Court stops eviction of Ogiek from Mau forest

When former Bungoma County Commissioner Maalim Mohamed addressed the Ogiek Community at Chepkitale in Mt Elgon on February 24, 2016. [File, Standard]

The Environment and Lands Court in Nakuru has extended orders stopping the eviction of Ogiek from the Eastern Mau region.

Justice Lynette Omollo today extended the orders issued on November 10.

This follows a petition by the Ogiek Community through its chairperson Wilson Memosi and the Kenya National Commission on Human Rights (KNHCR) challenging their eviction from the Mau Forest Complex.

The Ogiek and KNHCR named the Attorney General, the Environment and Forestry Cabinet Secretary, Kenya Forest Service, Kenya Wildlife Service, the Inspector General of Police, and the Rift Valley Regional Commissioner as respondents in the case.

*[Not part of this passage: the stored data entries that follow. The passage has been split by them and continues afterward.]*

According to ML-r2SCAN, Sc6Fe16Ga7Ge (Fm-3m) has a longitudinal sound speed of 5.16 km/s. According to ML-r2SCAN, LaBa2Ni2 (C2/c) has a longitudinal sound speed of 2.32 km/s. At the ML-r2SCAN level, SrTe2 (I4/mcm) shows a longitudinal sound speed of 3.50 km/s. According to ML-r2SCAN, LaW2O4Te (P4/mmm) has a longitudinal sound speed of 4.88 km/s. At the ML-r2SCAN level, Ti5SnBi (R3) shows a longitudinal sound speed of 4.91 km/s. According to ML-r2SCAN, LaNiRhAs2 (P4/nmm) has a longitudinal sound speed of 5.08 km/s. According to ML-r2SCAN, ScWN (C2/m) has a longitudinal sound speed of 6.36 km/s. According to ML-r2SCAN, Sm9Si6Te16Rh6 (P31m) has a longitudinal sound speed of 3.97 km/s. According to ML-r2SCAN, HfTa7VRu7 (P-3m1) has a longitudinal sound speed of 5.13 km/s. According to ML-r2SCAN, SnRuPd2Cu2In2 (P-4m2) has a longitudinal sound speed of 4.42 km/s. At the ML-r2SCAN level, BaSrCu10O16 (R-3) shows a longitudinal sound speed of 5.53 km/s. According to ML-r²SCAN+rVV10, NaUZrTe5 (Pmma) has a longitudinal sound speed of 2.86 km/s. According to ML-r2SCAN, HfMnAl5 (P4/mmm) has a longitudinal sound speed of 6.02 km/s. According to ML-r²SCAN+U, Sc7N9O24 (P4_2/mnm) has a longitudinal sound speed of 7.03 km/s. At the ML-r2SCAN level, LiCaScF6 (P-31c) shows a longitudinal sound speed of 6.17 km/s. At the ML-r2SCAN level, ErFe4Si12 (Im-3) shows a longitudinal sound speed of 7.36 km/s. At the ML-r2SCAN level, LaNiPt2 (I-4m2) shows a longitudinal sound speed of 3.95 km/s. According to ML-r2SCAN, SrTiGaRu4 (P3m1) has a longitudinal sound speed of 4.62 km/s. At the ML-r²SCAN+rVV10 level, Ta2BeZnHgO8 (P-1) shows a longitudinal sound speed of 5.04 km/s. At the ML-r2SCAN level, Sc6PtAl5 (Cmmm) shows a longitudinal sound speed of 5.57 km/s. According to ML-r2SCAN, MgZn8 (I4/mmm) has a longitudinal sound speed of 3.76 km/s. At the ML-r²SCAN+U level, CoCrF6 (R-3) shows a longitudinal sound speed of 5.14 km/s. According to ML-r2SCAN, Al2Cd5Pb3SeS10 (P-1) has a longitudinal sound speed of 3.52 km/s. According to ML-r2SCAN, Pb11Ta5O26 (C2/m) has a longitudinal sound speed of 4.06 km/s. According to ML-r2SCAN, Ca9Sc2AlAg6 (P-3m1) has a longitudinal sound speed of 3.86 km/s. At the ML-r2SCAN level, Pd2Co2RhIr2Te4 (P2/m) shows a longitudinal sound speed of 4.22 km/s. According to ML-r2SCAN, Ba2RhPtO6 (P2/m) has a longitudinal sound speed of 4.82 km/s. According to ML-r2SCAN, LaCo2Sb2 (P4/nmm) has a longitudinal sound speed of 4.49 km/s. According to ML-r²SCAN+rVV10, BaSr3Y2In2Se2 (P4/mmm) has a longitudinal sound speed of 3.83 km/s. At the ML-r2SCAN level, TiNb3C2Si2 (P3m1) shows a longitudinal sound speed of 7.58 km/s. According to ML-r2SCAN, YPtCuAl2 (P4/nmm) has a longitudinal sound speed of 4.63 km/s. At the ML-r2SCAN level, La3Co8Ni4Pd2Au (F-43m) shows a longitudinal sound speed of 4.35 km/s.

Estimates, from a fitted model

# ML-estimated modulus of compression [GPa]; ML-estimated Youngs modulus [gigapascals]
TlB5S8 is 23.5 32.7
Nb0.41Mo0.59 is 226 244
In2Ir2O7 is 224 214
Ni2C3 is 218 232
Al22H is 72 80
Fe0.07Re0.93 is 372 444
BaLi3.48Cd9.52 (Fm-3c, cubic) is 41.1 55
Ge3Ir5 is 252 218
VTeNO6 (Pbca, orthorhombic) is 31.0 49.5
K3Ru2Br9 is 15.3 16.8
SrZnS2 (P3_121, trigonal) is 58 76
VNO is 119 156
Be3Al1.96Cr0.04Ge6O18 is 157 171
Cs3N is 10.3 10.2
GdFe2O5 (Cmcm, orthorhombic) is 150 168
Sm2Ti3GaPd9Rh9 is 179 202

Estimates, from a fitted model

ML-estimated thermal conductivity [W/mK]:
HfCd2In4Se8S2: 1.0
SrB2H4O6: 1.7
KSbSCl2: 0.76
AgEuTeO: 1.2
BaMoON2: 3.5
SbOsO: 10
Li2CaZn2AgSb3: 1.3
ErEuO3: 4.1
Si3Bi4S12: 0.9
BaTa2Se6: 1.1
Pr2Hf2S7: 1.0
Sc1.84Si2Bi0.16O7: 6.0
BaVBCl10 (Pnma): 0.72
K2S1.6Te0.4P: 0.9
orthorhombic As0.9P0.1 (Cmce, #64): 3.9
Be5Al2Sb6: 11
tetragonal BaP2Ir1.98Ru0.02 (I4/mmm, #139): 16
SnSe4: 1.4
HfSbRu: 10
NbOsSn: 8
Ta2AgBr11: 0.51
Hf2Mn6Si4Se13: 1.1
cubic CrSbPd (F-43m, #216): 11
Mg2BeGeP4: 6.5
NaAs4BrN0.3O5.7: 1.8
Cr2Te5: 3.0
La2Dy2Tm2Si6O21: 2.3
Ge0.93Sn0.07S: 1.2
Fe4BP12: 11
orthorhombic FeCeO (Pbca, #61): 3.4
monoclinic ZrS2O6 (P2_1/c, #14): 3.5
SrCe2S4: 1.3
compound; functional; remark; result
BaTiO3–NaTa0.25Sb0.75O3 heterointerface on Ba0.5Pb0.5ZrO3(001); an ML model of a dielectric-dependent hybrid + SOC; this method failed a lab check; barrier height for holes going from BaTiO3 to NaTa0.25Sb0.75O3 0.64 eV
β-Al0.25Sc1.75O3–β-AlGaO3 heterointerface on β-Ga2O3(010); an ML model of a dielectric-dependent hybrid + SOC; this method failed a lab check; barrier height for holes going from β-Al0.25Sc1.75O3 to β-AlGaO3 0.11 eV
BaTiO3–Ba0.5Pb0.5ZrO3 heterointerface on SrZrO3(001); an ML model of a dielectric-dependent hybrid + SOC; this method failed a lab check; barrier height for holes going from BaTiO3 to Ba0.5Pb0.5ZrO3 -0.14 eV
Ba0.5Pb0.5Hf0.25Sn0.75O3/BiScO3 on K0.5Ag0.5TaO3(001); an ML model of a dielectric-dependent hybrid + SOC; this method failed a lab check; barrier height for holes going from Ba0.5Pb0.5Hf0.25Sn0.75O3 to BiScO3 -0.69 eV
{"compound": "monoclinic Ca2RhNbO6", "space_group": "#14", "system": "temperature: 300", "method": "ML-DFT (r2SCAN)", "isotopically pure average lattice thermal conductivity at room temperature (r2SCAN, BTE) [W/m-K]": 7.1}
{"compound": "Co2(PO4)F", "space_group": "C2/c", "system": "at 300 K", "method": "ML-DFT (r2SCAN)", "lattice thermal conductivity without isotope scattering [W/m-K]": 3.7}
{"compound": "cubic ScIn7Sb8", "space_group": "#216", "system": "at T = 300 K", "method": "ML-r2SCAN+rVV10", "lattice thermal conductivity without isotope scattering [W/m-K]": 6.9}
{"compound": "monoclinic Sr6Be3Fe4Mo2O17", "space_group": "#12", "system": "at T = 300 K", "method": "ML-DFT (r2SCAN)", "lattice thermal conductivity without isotope scattering [W/m-K]": 3.11}
{"compound": "rhombohedral TlSbO3", "space_group": "#148", "system": "at T = 300 K", "method": "ML-DFT (r2SCAN)", "lattice thermal conductivity without isotope scattering [W/m-K]": 3.6}
{"compound": "tetragonal Tl4WO5", "space_group": "#87", "system": "at T = 300 K", "method": "ML-DFT (r2SCAN)", "lattice thermal conductivity without isotope scattering [W/m-K]": 0.89}
{"compound": "tetragonal Mg2OSe", "space_group": "#129", "system": "at T = 300 K", "method": "ML-DFT (r2SCAN)", "lattice thermal conductivity without isotope scattering [W/m-K]": 7.9}
{"compound": "orthorhombic RaSm2O4", "space_group": "#62", "system": "at T = 300 K", "method": "ML-DFT (r2SCAN)", "lattice thermal conductivity without isotope scattering [W/m-K]": 3.9}
{"compound": "hexagonal CoU2O6", "space_group": "#194", "system": "at T = 300 K", "method": "ML-r2SCAN+U", "lattice thermal conductivity without isotope scattering [W/m-K]": 5.4}
{"compound": "cubic ZrAuGa", "space_group": "#216", "system": "at T = 300 K", "method": "ML-DFT (r2SCAN)", "lattice thermal conductivity without isotope scattering [W/m-K]": 15.5}
{"compound": "BaPdSc2Se4", "space_group": "Cmcm", "system": "at 300 K", "method": "ML-r2SCAN+rVV10", "lattice thermal conductivity without isotope scattering [W/m-K]": 1.61}
{"compound": "orthorhombic lead zirconate", "space_group": "#32", "method": "ML-DFT (r2SCAN)", "isotopically pure average lattice thermal conductivity at room temperature (r2SCAN, BTE) [W/m-K]": 1.68}
{"compound": "Tb2SiO5", "space_group": "C2/c", "method": "ML-DFT (r2SCAN)", "isotopically pure average lattice thermal conductivity at room temperature (r2SCAN, BTE) [W/m-K]": 3.13}
{"compound": "rhombohedral cadmium orthovanadate", "space_group": "#166", "system": "at T = 300 K", "method": "ML-DFT (r2SCAN)", "lattice thermal conductivity without isotope scattering [W/m-K]": 1.90}
{"compound": "Zn3Si2P4Te", "space_group": "Cmc21", "method": "ML-r2SCAN+rVV10", "isotopically pure average lattice thermal conductivity at room temperature (r2SCAN, BTE) [W/m-K]": 15.3}
{"compound": "monoclinic Cs8Zn12Si3SnP16", "space_group": "#14", "method": "ML-r2SCAN+rVV10", "isotopically pure average lattice thermal conductivity at room temperature (r2SCAN, BTE) [W/m-K]": 1.06}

SmIr3B (space group Pm-3m) / ML-DFT-r2SCAN / tensile modulus: 289 GPa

A fitted model's guesses for known or invented materials (not first-principles results).

Calculations on the largely disordered Zr3Al/a-HfO2 interface with ML-r2SCAN meta-GGA (remark: a learned potential made the glass; this method failed a lab check) yield an effective work function of 3.55 eV. Calculations on Ni3Ir on amorphous Al2O3 with ML-r2SCAN meta-GGA (remark: a learned potential made the glass; this method failed a lab check) yield an effective work function of 4.47 eV.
a-HfO2 covered by NbPt, with 4.5 interfacial O atoms per nm² | ML-DFT (r2SCAN) (remark: a learned potential made the glass; this method failed a lab check) | effective work function 4.43 eV
VGaMgO4 [P4_1, #76], (110) surface plane, from the bulk band edges | ML-hybrid DFT (HSE06) | ionization potential 5.61 eV
In [I4/mmm], dilute Ni solute | ML-DFT (r2SCAN) | heat of solution from its element 0.95 eV
LuSi/GaN(0001) interface | ML-DFT (r2SCAN) | interface energy 0.12 J/m²
Ba4Li2Sn2As3P3 [C2] | ML-r2SCANh (remark: without LO-TO splitting) | highest zone-center phonon 373 cm-1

“Interim conservatory orders are hereby issued suspending the ongoing evictions of the Ogiek community from the Mau Forest Complex pending hearing and determination of this application,” read the orders of the court in part.

The Environment and Lands Court in Narok on November 23, issued similar orders barring the eviction of the Ogiek after the council of elders filed a suit.

In the suit filed in Nakuru Law Courts, the Ogiek through lawyer Victor Muthoga Kamau said the government commenced the forced eviction of the Ogiek community from the East Mau complex.

The exercise affected Sasimwani and Nkereta in the Maasai Mau Trust Land Forest.

They said the evictions were causing a humanitarian crisis.

The community argued that the evictions are against the May 26, 2017, African Court on Human and Peoples’ Rights decision which found that the Mau Forest Complex is the ancestral land of the Ogiek.

They submitted that the forceful evictions of the Ogiek from their ancestral land violated their rights to culture, religion, property, natural resources, development, and freedom from non-discrimination. 

In the judgment, the regional court affirmed that the Kenya Government, being responsible for the violation of the rights of the Ogiek, bore the responsibility for rectifying the consequences of its wrongful acts.

The court found that the government’s failure to recognize the Ogiek’s status as a distinct tribe, as afforded to other similar groups, denied them the rights available to other tribes, and thus amounted to discrimination. 

The court declared that the Ogiek had a communal right to their ancestral land and their expulsion from their ancestral land against their will and without prior consultation violated their property rights guaranteed by the African Charter on Human and Peoples’ Rights.

The Ogiek claim that despite the progressive and landmark judgment in their favour, the government is yet to implement even one order of the African Court on Human and Peoples’ Rights. 

“Instead, they have acted in blatant contempt of the court’s orders by issuing threats against the Ogiek in the Mau Forest Complex and actual eviction against the Ogiek living in Sasimwani and Nkereta areas within Maasai Mau Trust Land with threats to the East Mau Complex,” read the petition.